I wasn’t blown away by The Elite or The One from the Selection Series so I came into The Heir with reservations similar to those I had when starting the series and was pleased to find that in many ways, The Heir has renewed my interest in the series. Now I’ve reached the end of the series’ published books and must wait for the next to be published later this year.

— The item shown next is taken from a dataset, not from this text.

{"compound": "WMo", "space_group": "R-3m, No. 166", "method": "RPBE", "density of states within about 0.2 eV of the Fermi level [states/eV per atom]": 0.787}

Twenty years after America married Maxon, The Heir is told from the perspective of their oldest child, Eadlyn. The first female heir in the monarchy’s history, she grew up in a very different, caste-less Illéa than the one readers came to know in the first three books. But the dissolution of the castes hasn’t been as smooth as her parents hoped and the Selection has been resurrected to buy them all some time to figure out how to handle the growing unrest in their post-caste country. But with Eadlyn at the center of the Selection and thirty-five young men staying at the palace, it’s a Selection unlike any before.
The twenty year jump from The One to The Heir and shift in narrator—it’s still told in first person which is still a bit annoying but it’s Eadlyn’s perspective instead of America’s so it’s a welcome change at this point—mean the reader gets to see many favorite characters return but from a new and very different point of view. America and Maxon are parents to Eadlyn and her three brothers. Aspen, Lucy, Marlee, and May are all back too but in such different capacities.

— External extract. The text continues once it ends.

DFT results

With r²SCAN, we obtain for orthorhombic GaAlPSb in Pmm2, orthorhombic a modulus of rigidity (Hill average) of 41.65 GPa, an aggregate Young's modulus Y (VRH) of 104.1 GPa, a VRH Poisson's ratio of 0.249, a hardness (Vickers, empirical estimate) of 6.289 GPa and a longitudinal sound speed in the polycrystalline material of 5.437 km/s.

Calculations on monoclinic Hf₂Zr₃N₅ in C2/m, monoclinic with PET-OMat-S (machine-learned potential) yield a modulus of rigidity (Hill average) of 132.2 GPa, an aggregate Young's modulus Y (VRH) of 335.6 GPa, a VRH Poisson's ratio of 0.269, a longitudinal sound speed in the polycrystalline material of 6.558 km/s, an isotropic aggregate V_S of 3.685 km/s and an elastic Debye temperature θ_D of 533.9 K.

Calculations on Cs2NaAlF6 in Fm-3m with DFT-LDA yield a modulus of rigidity (Hill average) of 24.12 GPa, an aggregate Young's modulus Y (VRH) of 63.12 GPa, a C11 of 75.90 GPa, a C12 of 44.41 GPa and a C44 of 32.11 GPa.

Calculations on Pb2SiGe3 in P3m1 with PET-MAD-S 1.6 (machine-learned potential) yield a modulus of rigidity (Hill average) of 24.07 GPa, an aggregate Young's modulus Y (VRH) of 62.47 GPa, a C11 of 83.82 GPa, a C12 of 34.49 GPa, a C13 of 32.77 GPa and a C33 of 95.90 GPa.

The world building issues that were so bothersome in The Elite and The One cease to be an issue with The Heir because the themes at the heart of this novel are less dependent on the fictional world of Illéa. Eadlyn has to deal with the fact that she’s a woman in a position of power, a role where the double standards are everywhere and she must come to understand what it is she wants and needs in a partner—if she wants one. Her interactions with the Selected are so relevant to young women in today’s world—the ways they’re intimidated by her and how that translates to the watching public versus where she’s coming from and what her intent is speaks volumes about the experience of growing up, dating, and working while female. Everything she notices—the way her decisiveness is seen as harsh, the way showing affection gets her called loose while remaining reserved gets her called cold—all ring so true.

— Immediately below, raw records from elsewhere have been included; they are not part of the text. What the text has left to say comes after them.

Simulation summary

1. Cd3HgSe2Te2 [Amm2], neutral oxygen interstitial, supercell size: 32 atoms: r²SCAN maximum change in position of a host atom 0.881 angstrom
2. MnNi2Zn (110) [Fm-3m], 4.0 Å slab: PBEsol+SOC near-Fermi-level density of states (DOS, window half-width ≈ 0.2 eV) 0.483 states/eV per atom, highest spin magnetic moment among all atomic sites 3.866 μB, largest single-atom μ_orb (magnitude) 0.024 μB
3. WSTe [P-6m2], As substituting for Te, 1 in 8: LDA calculated energy gap between occupied and unoccupied states 0.000 eV
4. La3Sn4Bi [I4/mcm], neutral La vacancy (8-fold site), 32-atom cell: r²SCAN near-Fermi-level density of states (DOS, window half-width ≈ 0.4 eV) 0.478 states/eV per atom
5. ZrSe5 [Cmcm], 2D slab, 1L: LDA (remark: doubtful) workfunction 5.20 eV
6. W3SnS7Se [P3m1], sulfur-site bismuth (site 7 of 7), 1 in every 21 substituted: HISS near-Fermi-level density of states (DOS, window half-width ≈ 0.4 eV) 0.130 states/eV per atom
7. Tl2ReBr6 [C2/m], 2D slab, thickness of 2 layers: r²SCAN+rVV10 (remark: not the ground state) CBM depth below vacuum 4.71 eV
8. Zn6SSe5 [Pmm2], selenium-site tellurium (site 2 of 3), 1 in every 10 substituted: r²SCAN+SOC (remark: doubtful: it includes the strain energy of another functional's geometry) substitution energy 0.77 eV
9. LaPd4Sn2 (100) [P42/mnm], 12.0 Å slab: HSE06 calculated electronic band gap 0.00 eV
10. Ca2PtAu (010) [Amm2], 7.8 Å slab: HSE06 calculated electronic band gap 0.00 eV
11. In3GaAs3P [P4/mmm]: r²SCAN V/N 21.5 Å³/atom
12. WCrFeAl [F-43m], aluminum-site silicon, 1 in every 8 substituted: r²SCAN+rVV10 (remark: doubtful: the cells may be in different spin or electronic states, so their differences needn't come from the stated change) near-Fermi-level density of states (DOS, window half-width ≈ 0.4 eV) 0.694 states/eV per atom, spin polarization near the Fermi level -73.51 %, highest spin magnetic moment among all atomic sites 1.126 μB
13. La2Rh3Ge (10-10) [P63/mmc], 14.6 Å slab: PBEsol near-Fermi-level density of states (DOS, window half-width ≈ 0.2 eV) 0.677 states/eV per atom
14. K2MnGeF6 [R-3]: r²SCAN (remark: without LO-TO splitting) highest-frequency Γ mode without LO–TO splitting 454 cm-1
15. SrCaGaSi [Amm2], calcium-site tungsten, 1 in every 7 substituted: OFR2 (remark: doubtful: it includes the strain energy of another functional's geometry) substitution energy 4.08 eV
16. ScAgSe2 [R3m], selenium-site arsenic (6-fold site), 1 in every 14 substituted: HSE06 (remark: doubtful: the run may have ended in a false, metastable or unconverged electronic or spin state) calculated widest band gap in the vicinity of the Fermi level 1.498 eV, calculated energy gap between occupied and unoccupied states 0.000 eV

There are several tried-and-true tropes at work in The Heir but they’re not as heavy-handed as some of the earlier books in the series, in part because the feminist themes form such a strong supporting structure for the narrative. While it was completely obvious how America’s romantic affairs would ultimately turn out from the very beginning of The Selection, there are several viable options Eadlyn could choose.
So where I was only continuing with the series from habit going into this book, I’m actively waiting for the next book to see how it resolves—and I really hope this storyline isn’t stretched beyond one more book; I feel that it’s stronger to begin with than the original trio of books but that could be severely weakened if that winds up being the case.